My book reading can be extremely variable, depending upon what else I'm doing. At the moment I've been commuting again, which means Kindle time on main line trains as well as the tube.
I've just read a couple of books about New York, and thought I could link one of them into a project that fellow blogger Hannah has just started, which is called
Bookmerica.org. It's all about creating a crowdsourced American State based reading list.
The first of the books I could consider is Triburbia, by Karl Taro Greenfeld
It's formatted as a novel, but is really a set of stories set in a posh bit of New York. Last year I read John Lancaster’s Capital, which was about a gentrified street in London where the properties had whizzed up in value and the stories were of a kind of interlinking of the characters inhabiting adjacent houses.
This turns out to be a similar idea, set in around Tribeca in Manhattan, with characters with suitably artsy creative jobs - sound engineers, artists, photographers and the like. And a gangster type.
The fellas all meet together for occasional coffee after dropping off kids for school and there’s interweaving between incident of their lives, which are more like a set of individual tales with some overlaps.

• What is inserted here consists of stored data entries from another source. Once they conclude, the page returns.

| Crystal | Symmetry | System | Theory | Remark | Integrated spin magnetization in the atom's Voronoi volume [electrons] |
|---|---|---|---|---|---|
| HfSiO4 | I41/amd | P on Si's site, charge -2, spin 1/2, about C1 symmetry, nucleus: Si with 4 O at 1.66 to 1.75 Å and 1 P at 2.44 Å, 2.44 Å from the atom with the most spin | PBEsol on HSE06 geometries | this charge is never the stable one | 0.039 |
| m-hafnia | - | substitutional C impurity at the O site, charge +3, spin 1/2, on the O site with 3 Hf at a mean 2.08 Å, about C1 symmetry, nucleus: Hf with 6 O at 2.06 to 2.19 Å and 1 C at 2.31 Å, 2.31 Å from the atom with the most spin | PBEsol on HSE06 geometries | - | 0.093 |
| zincblende silicon carbide | - | carbon divacancy (V_C–V_C), 3C polytype, charge +1, spin 1/2, about Cs symmetry, nucleus: Si with 2 C at 2.02 Å and 3 Si at 2.38 to 2.63 Å, 2.63 Å from the atom with the most spin | PBEsol on HSE06 geometries | - | 0.103 |
| zincblende gallium(III) arsenide | - | As self-interstitial, charge 0, spin 1/2, about Cs symmetry, nucleus: Ga with 5 As at 2.44 to 2.72 Å, 2.72 Å from the atom with the most spin, mean of 2 alike | DD-PBE0 on HSE06 geometries | - | 0.017 |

I’ve wandered around Tribeca and can recognise they there would be well-heeled people inhabiting the area's gentrified blocks. Maybe like parts of Islington or Notting Hill?

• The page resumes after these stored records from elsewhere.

Computed values

Q: What does DFT-r2SCAN give for orthorhombic ordered NaCuS₀.₅Se₀.₅ [Amm2]?
A: The formation enthalpy is -0.71 eV/atom.

Task: estimate the MS1 result for tetragonal CaGaIn₅ [P4/mmm] (remark: doubtful: it includes the strain energy of another functional's geometry).
Answer: formation enthalpy -0.20 eV/atom

Q: What does BEEF-vdW give for Al3N2P [P3m1]?
A: The formation enthalpy is -0.84 eV/atom.

Task: estimate the DFT-HSE06 result for HfNbTiN3 [P312].
Answer: formation enthalpy -1.29 eV/atom

Task: estimate the DFT-PBEsol result for Sr2CuPdAl6 [Amm2].
Answer: formation enthalpy -0.41 eV/atom

Q: What does SOGGA give for cubic Hf₃TiCN₃ [Pm3̄m]?
A: The formation enthalpy is -1.73 eV/atom.

Q: What does MS2 give for orthorhombic LaPdGaAl₂ [Imm2] (remark: doubtful: it includes the strain energy of another functional's geometry)?
A: The formation enthalpy is -0.73 eV/atom.

Q: What does DFT-r2SCAN give for tetragonal MoCu₂Ni [P4/mmm] (remark: doubtful: a missing or small moment may come from starting with too little spin, or none)?
A: The formation enthalpy is 0.42 eV/atom.

Task: estimate the DFT-PBEsol result for tetragonal Sc₃Ru₂Zn [P4/mmm].
Answer: formation enthalpy -0.52 eV/atom

Q: What does DFT-PBEsol give for tetragonal Ti₄W [I4/m]?
A: The formation enthalpy is 0.02 eV/atom.

Task: estimate the SevenNet-l3i5 (machine-learned potential) result for hexagonal ordered Zr₀.₅Ti₀.₅As [P6₃mc].
Answer: formation enthalpy -1.03 eV/atom

Q: What does DFT-PBEsol give for tetragonal NiPdZn₂As₂ [P4̄m2]?
A: The formation enthalpy is -0.27 eV/atom.

Q: What does SevenNet-l3i5 (machine-learned potential) give for orthorhombic Ti₄C₃Si [Pmm2] (remark: doubtful: it relaxed to a cell whose proportions differ from the given one's by over 8%)?
A: The formation enthalpy is -0.29 eV/atom.

Q: What does DFT (LDA) give for Cs2Na2HgAs2 [R-3m]?
A: The formation enthalpy is -0.46 eV/atom.

Q: What does DFT (LDA) give for hexagonal Mo₄Al₃ [P6/mmm]?
A: The formation enthalpy is -0.13 eV/atom.

Q: What does PET-OMAD-S (machine-learned potential) give for rhombohedral Ga₄BP₄Sb [R3m]?
A: The formation enthalpy is -0.11 eV/atom.

Task: estimate the SevenNet-l3i5 (machine-learned potential) result for tetragonal MoZnAl₂ [I4/mmm].
Answer: formation enthalpy -0.22 eV/atom

Task: estimate the PET-OMAD-S (machine-learned potential) result for trigonal Mg₂Pd₃Ga [P3̄m1].
Answer: formation enthalpy -0.71 eV/atom

Q: What does MACE-MPA-0 (machine-learned potential) give for orthorhombic CsMgZn₃As₃ [Pmm2]?
A: The formation enthalpy is -0.40 eV/atom.

Q: What does r²SCAN+SOC give for monoclinic PtPdIn [C2/m]?
A: The formation enthalpy is -0.50 eV/atom.

Q: What does DFT-PBEsol give for orthorhombic Ca₂CdO₃ [Immm]?
A: The formation enthalpy is -2.42 eV/atom.

Task: estimate the rev-vdW-DF2 result for triclinic ordered Cr₄Al₀.₅In₀.₅ [P1̄] (remark: not the ground state; doubtful: it includes the strain energy of another functional's geometry).
Answer: formation enthalpy 0.13 eV/atom

Q: What does DFT-r2SCAN give for tetragonal Ni₃CuAl₄ [P4/mmm]?
A: The formation enthalpy is -0.58 eV/atom.

Q: What does DFT (LDA) give for triclinic ordered BaZn₀.₇₅Hg₀.₂₅As [P1] (remark: doubtful: it includes the strain energy of another functional's geometry)?
A: The formation enthalpy is -0.78 eV/atom.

1. Ru_Al at the (112)[1-10] symmetric tilt grain boundary in θ-CuAl2, solute concentration at the boundary of 1 atom/0.83 nm²: RPBE (remark: not checked against measurements; a lower, rearranged form isn't counted) minimum segregation energy over all sites, relative to a substitutional site in bulk CuAl2 (negative if bound) -1.09 eV
2. Al substituting for Cu at the metastable form of the coincidence interface of Al-terminated θ-CuAl2(001) with Ta-terminated WC-type TaN(0001), single antisite per 1.08 nm², domain-matched 3:15 in surface cells, rotated 15°, residual strain of 0.1% and -3.7% in the TaN: r2SCAN (remark: not checked against measurements; an idealized interface, with no sites tried inside the TaN; the clean interface may be only metastable) minimum segregation energy over all sites, relative to a substitutional site in bulk CuAl2 (negative if bound) -1.08 eV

The story telling is pleasant enough, but I didn’t really warm to the characters or their predicaments. I suppose the idea was to paint pictures of the privileged nouveau artisans of the area, seen through the mainly 30-40 year old male perspective.
I didn't really have enough empathy for the characters, and found it to be a little like a soap, rather than fully holding my attention.

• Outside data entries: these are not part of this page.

First-principles data

PtMo<sub>3</sub> (space group Pm-3m, #221) | PBE | ΔE<sub>f</sub>: -0.10 eV/atom
beta-TeVO<sub>4</sub> | PBE+U | ΔE<sub>f</sub>: -2.00 eV/atom
Co<sub>2</sub>Rh<sub>3</sub>LiO<sub>8</sub> (space group R3m, #160) | PBE+U | ΔE<sub>f</sub>: -1.39 eV/atom
YBO<sub>3</sub> (space group Pm-3m, #221) | TPSS | ΔE<sub>f</sub>: -2.41 eV/atom
PtOTe (space group P3m1) | PBEsol (remark: doubtful: it includes the strain energy of another functional's geometry) | ΔE<sub>f</sub>: -0.22 eV/atom
Ga<sub>4</sub>Te<sub>3</sub>Se (space group P-3m1, #164), P-3m1-ordered, unlike-pair fraction 0% | PBE+D3(BJ) | ΔE<sub>f</sub>: -0.35 eV/atom
W<sub>3</sub>CsO<sub>9</sub> (space group P6/mmm, #191) | PBE | ΔE<sub>f</sub>: -2.21 eV/atom
NbMo3C2N2 (space group Pm) | LDA | ΔE<sub>f</sub>: -0.59 eV/atom
ZrHfSe<sub>4</sub> (space group R-3m, #166) | r2SCAN (remark: doubtful: it includes the strain energy of another functional's geometry) | ΔE<sub>f</sub>: -1.17 eV/atom
TiZrSr<sub>2</sub>O<sub>6</sub> (space group P4/mmm, #123) | PW91 (remark: doubtful: it includes the strain energy of another functional's geometry) | ΔE<sub>f</sub>: -3.38 eV/atom
Mg3Zn2O5 (space group R-3m) | MACE-MPA-0+D3(BJ) (machine-learned potential) | ΔE<sub>f</sub>: -2.37 eV/atom
InTi<sub>3</sub>N<sub>4</sub> (space group Pm-3m, #221) | PBEsol | ΔE<sub>f</sub>: -1.18 eV/atom
AgAu<sub>3</sub> (space group Pmmn, #59) | PET-MAD-S 1.6 (machine-learned potential) | ΔE<sub>f</sub>: -0.01 eV/atom
Ga<sub>2</sub>InBP<sub>4</sub> (space group P3m1, #156), P3m1-ordered, unlike-pair fraction 30% | PBE | ΔE<sub>f</sub>: -0.10 eV/atom
Zr<sub>3</sub>Mg<sub>2</sub>O<sub>8</sub> (space group P6<sub>3</sub>mc, #186) | PBE | ΔE<sub>f</sub>: -3.13 eV/atom
Al<sub>11</sub>PtTa<sub>4</sub> (space group C222, #21) | PBE (remark: doubtful: it includes the strain energy of another functional's geometry) | ΔE<sub>f</sub>: -0.35 eV/atom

Calculated properties

dehydrated a-SiO2 surface carrying free OH groups (1.4 per nm²) alongside strained, exposed Si atoms, C atom (bonded to O and 2 C) of intact adsorbed acetone, adsorption density 0.69 nm⁻² | r2SCAN ΔSCF on r2SCAN+rVV10 geometries (remark: not checked against measurements; one small patch, and a learned potential made the glass; the surface is metastable, as it has a lower form; at best metastable, as a reacted form is lower; less sure, as electrons probably drifted into a level that the hole pulls down) | core-level C 1s binding-energy shift (relative to C bonded to O and 2 C in gaseous acetone): 1.11 eV | final-state (screening) part of the C 1s shift (relative to C bonded to O and 2 C in gaseous acetone): -1.88 eV
pristine Ru(0001), C atom (in CH3Ga; bonded to 3 H and Ga) of reacted GaMe3 (split into CH3Ga (on Ru) and 2 × CH3 (on Ru)), adsorption density 0.99 nm⁻² | RPBE ΔSCF on r2SCAN+rVV10 geometries (remark: not checked against measurements; other products may be lower) | chemical shift ΔEb of the C 1s core level, vacuum-referenced by adding the adsorbate-free surface's work function, relative to C bound to 3 H and Ga in an isolated Ga(CH3)3 molecule: -0.89 eV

I guess it's one to read to enjoy intrigues of urban high-income 30-somethings, inhabiting a privileged lifestyle in a busy part of Manhattan. Possible, but not ideal, for bookmerica?
By comparison, I've just been reading The Deep Whatsis, by Peter Mattei. Note the cover doesn't have a title on it.
Also set in Manhatten, this one was much more fun*, giving a first person perspective of a high-flyer Chief Ideas Officer for an advertising company.
Massively paid, ruthless, cynical, downsizing his department as a sport, the anti-hero is also losing grip on his life. There's an inevitability to his mishaps with the Intern, the high end New York bars and bistros that he inhabits, the effects of over indulgence and the sociopathic voice that continues to drive him.
There's other stories that deal with some of the themes, including the movie 'In the Air' with Clooney, but the voice of the protagonist in this story keeps the attention as he slides obliviously from one horrible incident to another.
One to read to recognise some of the excesses of corporate mayhem, with a morally bankrupt lead character who manages to get worse as the story progresses. One I'll probably re-read - and have decided to suggest to bookmerica.